Thursday, September 18, 2008

BLACK HISTORY SPOTLIGHT: BESSIE COLEMAN

BESSIE COLEMAN (1892-1926) was the first black person to become an airplane pilot and the first American of any race or gender to hold an international pilot license.

Born in Atlanta, Texas, Coleman was the tenth of thirteen children. Her parents, George and Susan Coleman, were sharecroppers, and young Bessie made a vow to one day “amount to something”. She walked four miles each day to her all-black, one-room school. She loved to read and became an outstanding math student. In 1901, George grew tired of the racial barriers in Texas and went to Oklahoma, but did not take his family.


Bessie graduated from high school and had saved enough money to pay for only one semester at the Colored Agricultural Normal University in Langston, Oklahoma. After that semester, she went to Chicago at the age of 23. Coleman lived with her brothers and worked with them at the White Sox Barber Shop as a manicurist. It wasn’t long before she became interested in the aviation field after hearing tales of the world from pilots who were returning home from World War I. Determined to become a pilot, she quit her job and applied to various aeronautics schools around the country.

She was repeatedly rejected because of racist and sexist policies. With the encouragement of Robert S. Abbott, founder and editor of the Chicago Defender, and financial assistance from Jesse Binga, founder and president of Chicago’s Binga State Bank, Coleman took French lessons and went to France to study aviation and obtain her pilot’s license. She graduated in June 1921 from the Federation Aeronautique Internationale, specializing in parachuting and stunt flying.

Coleman returned to America in September of that year and instantly became a media sensation in black and white press. In 1922, she participated at her first airshow, in Long Island.

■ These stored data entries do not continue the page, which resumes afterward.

Calculated properties

Compound; Space group; Case; Functional; Result; lab value
LaAu; Cmcm; -; PBEsol; "DOS within ~0.2 eV of EF 0.725 states/eV per atom; mean Fermi velocity ⟨vF⟩ 4.359 10⁵ m/s"; -
Ba2BiSbO6; R-3; -1.6% biaxial strain in the (10-10) plane; MACE-MPA-0 (machine-learned potential); mean atomic volume 16.0 Å³/atom; unstrained Ba2BiSbO6 (R-3): volume 15.66 Å³/atom (diffraction)
InAl2Sb3; P3m1; at 1.5 GPa; LDA; effective mass of electrons 0.05 m_0; -
V₂CuO₆; P-1, no. 2; -; PBEsol; net magnetic moment μ 0.11 Bohr magnetons per atom; -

At the DFT-PBE level, In2ScSbSe3Te3 (space group Imm2) (remark: doubtful: it includes the strain energy of another functional's geometry) shows an alloy formation enthalpy from the Imm2 parent compounds In2Sb2Se3Te3 and In2Sc2Se3Te3 of 21.75 meV atom⁻¹.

DFT results

1. NaFeO2 (C2/m): GGA-PBEsol a 5.312 Å, unit-cell parameter b 2.972 Å, c 5.608 Å, theoretical density 4.388 g/cm^3, mean nearest-neighbor separation 2.102 Å, conventional unit cell angle β 108.6 degrees [observed: NaFeO2 (phase not stated): density 4.05 g/cm³]
2. delafossite AgTaN2 (R-3m): GGA-PBE calculated band-gap energy 0.82 eV
3. AlSbO₄ (I-4), at 1.5 GPa: GGA-PBE theoretical density 3.215 g/cm^3, mean nearest-neighbor separation 1.784 Å, minimum Al–neighbor distance d_min 1.763 Å
4. Cu₂WS₂Se₂, atomically thin sheet, in-plane ε_xx = ε_yy = -1.6%: GLLB-SC calculated min. direct gap 2.478 eV
5. Hf2ZrSiO8 (I-4m2), +1.5% biaxial strain in the (001) plane, other dimensions held: rev-vdW-DF2 calculated band-gap energy 4.18 eV
6. TiO2 (P6222): r²SCAN calculated band-gap energy 3.93 eV [observed: TiO2 (anatase, I41/amd): band gap 3.2 eV]
7. GaP (Pa-3): RPBE mean atomic volume 20.0 Å³ per atom [observed: GaP (F-43m): volume 20.24 Å³/atom (diffraction)]
8. InGaAlP₃ (P3m1), under biaxial strain of +2.25% in the (11-20) plane, other dimensions fixed: HSE06@PBE calculated min. direct gap 1.722 eV
9. Ti₂TaMo₃ (Cmmm), under biaxial strain of +2% in the (001) plane, other dimensions fixed: vdW-DF-C09 DOS near E_F (about ±0.2 eV) 1.085 states/eV per atom
10. MgZn₆O₇ (Imm2), +1% (001) biaxial strain: GGA-PBE calculated min. direct gap 0.894 eV
11. half-Heusler TiPtGe (F-43m): PET-OMat-S (machine-learned potential) mean atomic volume 17.9 Å³ per atom
12. Ru₂CuAl₆ (C2/m): r²SCAN DOS near E_F (about ±0.2 eV) 0.191 states/eV per atom
13. Pb₄CdSe₃Te₂ (Cm): GFN1-xTB (tight binding) compression modulus 73 GPa
14. α-CsCl, +0.5% (001) biaxial strain: revPBE mean atomic volume 38.1 Å³ per atom [observed: unstrained CsCl (Pm-3m): volume 35.04 Å³/atom (diffraction)]
15. chalcopyrite MgSiN2 (I-42d), at 2.5 GPa: PET-OMat-S (machine-learned potential) mean atomic volume 10.7 Å³ per atom
16. In₃GaAlSb₅ (Cm): GGA-PBE (remark: doubtful) Θ_D (elastic) 205.7 K
17. Sr2ZrRuO6 (P4/mmm): GGA-PBEsol mean atomic volume 12.9 Å³ per atom
18. FeNiGe2 (Pmc21), -2.25% biaxial strain in the (001) plane: GGA-PBEsol net spin moment 0.30 μB per atom
19. NaLiAu₂Se₂ (P4mm): WC lowest optical phonon frequency at Γ (imaginary shown as negative) -68.61 cm-1
20. HGaO2 (Pmn21), on the lattice of HInO2: B3LYP calculated min. direct gap 3.473 eV [observed: HGaO2 (α, Pnma): optical gap 5.27 eV (direct allowed transition, sol-gel dip-coated film on quartz, UV-VIS absorption)]
21. W₃MoSe₈ (Imm2), -1% (001) biaxial strain: CHGNet 0.3.0+D3(BJ) (machine-learned potential) mean atomic volume 19.7 Å³ per atom
22. B₈N₇P (Fmm2): vdW-DF-cx effective mass of electrons 0.42 mₑ
23. YFe₄Ni₃O₁₂ (Im-3): r²SCAN net spin moment 1.02 μB per atom
24. CoNiGeSi (P2₁): GGA-PBE mean atomic volume 12.0 Å³ per atom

{"compound": "Hg2CdSTe2", "space_group": "No. 8", "method": "HISS+SOC", "theoretical smallest direct gap [eV]": 0.496}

In Los Angeles, California, she broke a leg and three ribs when her plane stalled and crashed on February 22, 1922. Her barnstorming achievements won acclaim from everyone that saw her flying exhibitions. She became known as “Brave Bessie” for her daring stunts, and later “Queen Bess”. Coleman never lost sight of her childhood vow to one day “amount to something.” The press often criticized her for her opportunistic nature, but she gained a reputation as a skilled and daring pilot who would always complete a difficult stunt.

Through her media contacts, she was offered a role in a feature-length film titled Shadow and Sunshine, to be financed by Seminole Film Producing Company. She gladly accepted, hoping the publicity would help to advance her career and provide her with some of the money she needed to establish her own flying school. But upon learning that the first scene in the movie required her to appear in tattered clothes, with a walking stick and a pack on her back, she refused to proceed. Doris Rich wrote, “Clearly, [Bessie’s] walking off the movie set was a statement of principle. Opportunist though she was about her career, she was never an opportunist about race. She had no intention of perpetuating the derogatory image most whites had of most blacks.”

At the age of thirty-four, on April 30, 1926, Coleman was in Jacksonville, Florida, preparing for an exhibition the following day. Her mechanic and publicity agent, William Wills, was flying a plane she had recently purchased for the airshow, and she was in the other seat. Coleman didn’t put her seatbelt on because she was planning a parachute jump and wanted to look over the cockpit to examine the terrain. Ten minutes into the flight, the plane did not pull out of a planned nosedive, instead accelerating into a tailspin. Coleman was thrown from the plane at 500 feet and died instantly when she hit the ground. Wills was unable to gain control of the plane, and it plummeted to the ground. He died upon impact, and the plane burst into flames. Although the wreckage of the plane was badly burned, it was later discovered that a wrench used to service the engine had slid into the gearbox and jammed it, causing the plane to spin out of control.

Her funeral, on May 2, 1926, was attended by over 5,000 mourners, including Ida B. Wells, among other prominent members of black society in Jacksonville. Three days later, another service was held in Orlando where thousands more attended the funeral. On May 5, a memorial was held in Chicago, and an estimated 10,000 people filed past the coffin all day and night. She was buried in Lincoln Cemetery.

In 1927, Bessie Coleman Aero Clubs sprang up around the country. On Labor Day 1931, the clubs sponsored the first all-black air show, which attracted over 15,000 spectators. That same year, a group of African American pilots established an annual flyover of Coleman’s grave in Lincoln Cemetery in Chicago. In 1995, Coleman was honored with her image on a U.S. postage stamp and was inducted into the Women in Aviation Hall of Fame. In November 2000, Bessie was inducted in the Texas Aviation Hall of Fame. She is the subject of “Barnstormer,” a musical debuting October 20-21 at the National Alliance for Musical Theater Festival in New York.